This action by the respondent
was not sudden. It was
anticipated to happen given the engagements that took place between
the applicant and the respondent
from much earlier than 3 June 2024.
[2]
The applicant seeks the following relief on an extremely urgent
basis, having launched the application
on 3 June 2024:
“
2.
Pending the final determination of an action which the respondent
intends to bring
to review the decision of awarding the Ortaccab
(Pty) Ltd and the Respondent’s service level agreement and
finalisation of
discussion with Ortcaccab which affect the contract
already awarded mala fide.
2.1
That a Rule Nisi be and is hereby issued and that the Respondent is
ordered to restored
with possession of the structures identified as
Ortias at the OR Tambo International Airport terminals, their parking
lots and
operational office.
2.2
Alternatively, that the Sheriff is authorised to restore reactivation
of the access cards
of the Applicants and access to the operational
office, at the OR Tambo International Airport Terminal and parking
lots.
2.3
Interdicting and restraining the Respondent from deactivating the
access cards of the Applicant’s
members, and by so doing
locking them outside of their office.
2.4
Interdicting and restraining the Respondent from removing the
structure of the Applicant
from the OR Tambo Airport.
2.5
Interdicting and restraining the Respondent from restricting the
Applicant to operate their
transport business.
2.6
That the Respondent shall appear on the ___ day of 2024 to show cause
why the order should
not be made final.
3.
The Respondent to pay the costs of this application on an attorney
and own client
scale.
4.
Granting the applicant further and/or alternative relief.”
[3]
Two issues arise, namely, whether the applicant has justified
bringing the application on an extremely
urgent basis, and whether it
has established the requirements for a spoliation order.
Urgency
[4]
There is history between the applicant and the respondent going back
to 2021. The history critical
to the question of urgency is of
a shorter duration.
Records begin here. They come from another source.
ML estimates for real and hypothetical materials (not first-principles results)

an ML model of the study of adsorption in HSE06 (starting from r2SCAN's structures) gives Li2CeAs2(132) (#63) a hydrogen adsorption energy calculated with the HSE06 hybrid functional of -0.21 eV.
ML-DFT (r2SCAN) predicts that a NiIr electrode on amorphous ZrO2 (remark: a learned potential made the glass) has an ideal work of separation with unrelaxed surfaces of 2.11 J m-2.
ML-r2SCAN+rVV10 gives phosphorus magnesium silicon oxynitride glass (P0.4Mg0.4Si0.2O1.035N0.51) (remark: a learned potential made the glass) an E-modulus of 116 GPa.
ML-DFT (r2SCAN) predicts that Y11Mg9Cu4 (#65) has a G of 23.7 GPa.
ML-hybrid DFT (HSE06) predicts that the (001) surface of Nb2SbP5O18 (P21/m) (from the bulk band edges) has an ionization potential of 7.61 eV.
ML-r2SCAN+rVV10 predicts that Gd2SnSe5 (Pbam) has an E_f of -1.52 eV/atom.
ML-DFT (r2SCAN) predicts that TeWO6 (P21/c) has an effective mass of a hole (m*h) of 3.6 m_e.
ML-hybrid DFT (HSE06) gives Cs4CuGaSe4 (#23) a predicted bandgap energy of 2.77 eV.
ML-DFT (r2SCAN) predicts that Y2InGe2 (#127) (remark: without LO-TO splitting) has a highest Γ-point phonon frequency of 238 cm⁻¹.
ML-r2SCAN+rVV10 with HSE06 band edges predicts that tetragonal ZrO2 (001) contacted by cubic BaMoO3 (100) (remark: this method failed a lab check) has an n-type Schottky barrier of 1.17 eV.
ML-r2SCAN with HSE06's shift predicts that amorphous Ge48Te22Cr18Al12 oxide (remark: a learned potential made the glass; this method failed a lab check) has a predicted optical band gap Eg from the Tauc plot of 4.02 eV.
ML-DFT (r2SCAN) gives Hf2WN2 (C2/m) a G of 149 GPa.
ML-r2SCAN+rVV10 gives MgHg3Te4 (I-42m) a Tr(κL)/3 of the isotopically pure material at room temperature (BTE, r2SCAN functional) of 0.49 W m⁻¹ K⁻¹.
ML-DFT (r2SCAN) gives RbSrAsO3 (P213) (remark: without LO-TO splitting) a highest Γ-point phonon frequency of 787 cm⁻¹.
ML-DFT (r2SCAN) predicts that the Si–Al antisite pair in Th2AlSi2 (#127) (charge: 0) has a site-exchange energy for two neighboring atoms of 0.62 eV.
ML-r2SCAN+rVV10 predicts that amorphous Si50Al36Sr14 oxide (remark: a learned potential made the glass) has a density (d) of 2.81 g/cm³.
ML-hybrid DFT (HSE06) gives S0.62Ge0.33Ga0.05 glass (remark: a learned potential made the glass) a predicted bandgap energy with band tails omitted of 2.76 eV.
ML-DFT (r2SCAN) predicts that the IrSi–β-Ga2O3 (001) interface has an interfacial energy of 1.22 J m-2.
ML-r2SCAN+rVV10 predicts that Te0.62Si0.33Sn0.05 glass (remark: a learned potential made the glass) has a formation energy per atom of 0.02 eV/atom.
ML-DFT (r2SCAN) predicts that Li2SiAs2 (Ibam) has an effective mass of a hole (m*h) of 0.56 m_e.
an ML model of a dielectric-dependent hybrid + spin-orbit coupling gives the KTaO3/Na0.5K0.5TaO3 interface, coherently strained to (001)-oriented GdScO3 (remark: this method failed a lab check) a band offset CBM(K0.5Na0.5TaO3) − CBM(KTaO3) of 0.12 eV.
ML-r2SCAN+rVV10 gives LaSb3Te6(0001) (#166) an ionization potential of 5.58 eV.
ML-DFT (r2SCAN) predicts that Ca2P2O7(110) (#12) (from the bulk band edges) has an ionization potential of 6.71 eV.
ML-hybrid DFT (HSE06) gives Sb at the Ge position in K2ZnGeTe2S2 (#31) (remark: further charges may be stable) a (+1/0) thermodynamic transition level above the valence band edge of 1.08 eV.
ML-r2SCAN+rVV10 predicts that C8H7KO2S(10-1) (#14) has a specific surface energy of 0.15 J m-2.
ML-r2SCAN+rVV10 gives PtS2O6F2 (#2) a predicted bandgap energy of 2.20 eV.
ML-DFT (r2SCAN) predicts that YSi2NiAg (Cmmm) has a bulk modulus B of 126 GPa.
ML-r2SCAN+rVV10 gives La0.51Al0.49Ox glass (remark: a learned potential made the glass) an E-modulus of 92 GPa.
ML-r2SCAN+rVV10 gives P21/m PbTi3O7(101) on R-3c LaAlO3(11-20) (remark: this method failed a lab check) a work of interfacial separation of 1.58 J m-2.
ML-r2SCAN+rVV10 gives a trigonal La2O2Se (0001)/trigonal Pr2O3 (0001) junction (remark: this method failed a lab check) a work of interfacial separation of 2.04 J m-2.
ML-r2SCAN and PBEsol+U predicts that Mg3Mo2O9 (P-1) has a static dielectric constant κ of 6.9.
ML-G0W0 with spin-orbit coupling predicts that Al3InS6 (I41md) has a predicted bandgap energy of 4.07 eV.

It starts in March 2024.
[5]
It is common cause that on 25 March 2024 at 12h00 the applicant’s
members held a meeting with
officials of the respondent regarding the
applicant’s shuttle services at the respondent’s
airports. The applicant
was represented at this meeting by its
secretary, vice chairman, treasurer and operator owner. The
meeting was held at the
OR Tambo International Airport. A
report was presented regarding the status of the shuttle operations
at the airports.
The report presented recommended that shuttle
services should be removed completely from the airports and
surroundings as it was
not lawful to operate them in these premises.
[6]
Paragraph 1.5 of the minutes of the meeting of 25 March 2024,
attached to the respondent’s answering
affidavit as annexure
“C”, records the following:
“
1.5
Below issues were discussed and agreed upon.
ACSA
will adhere to the recommendations by end of May 2024
It
is hereby requested for ORTIAS Leadership to cooperate with
recommendation and ensure that:
-
Return of ACSA Personal Permits and Proxy Parking Cards
-
Return of ACSA furniture
-
Remove current office structure includes posters and Ortias signages
-
Ensure that our Parking space is clean
-
Ensure parking accounts is up to date.
NB:
Deadline to vacate is 25th May 2024
Meeting
adjourned or officially closed: 13h33
”.
[7]
It is clear from the portion of the meeting minutes quoted above that
the shuttle services were to end
and the applicant’s members
were to vacate the airport premises by 25 May 2024. They had to
return all material that
belonged to the respondent, including access
cards, and clear and clean all spaces that had been allocated to
them.
[8]
Counsel for the applicant confirmed to the Court that the operation
of shuttle services at airport premises
is not lawful and may not be
continued. He contested that the applicant agreed to the
decisions recorded in the minutes of
the meeting of 25 March 2024.
He referred to correspondence by the applicant’s attorneys to
the respondent in an attempt
to prove this. He submitted that
the applicant requested a written notification of the decision to
vacate as per the minutes
of 25 March 2024. It is common cause
that such a request was made. He submitted that a written
notice was only given
to the applicant on 9 May 2024. This is
also common cause. But this does not mean that prior to receipt
of the written
notice of 9 May 2024, the applicant was not aware of
the decision of 25 March 2024 as recorded in the minutes of the
meeting of
25 March 2024. I pause to consider the content of
the written notice of 9 May 2024.
[9]
Paragraph 1.4 of the written notice of 9 May 2024 refers to the
meeting of 25 March 2024. It repeats
the content of the minutes
regarding the vacation of premises and the return of items belonging
to the respondent as quoted above.
It refers to this content of
the minutes of 25 March 2024 as the “First Notice”, i.e.,
the first notice to vacate.
It repeats that shuttle services
are not permitted by law to “rank” at the respondent’s
airports and may only
pick up passengers which have been pre-booked.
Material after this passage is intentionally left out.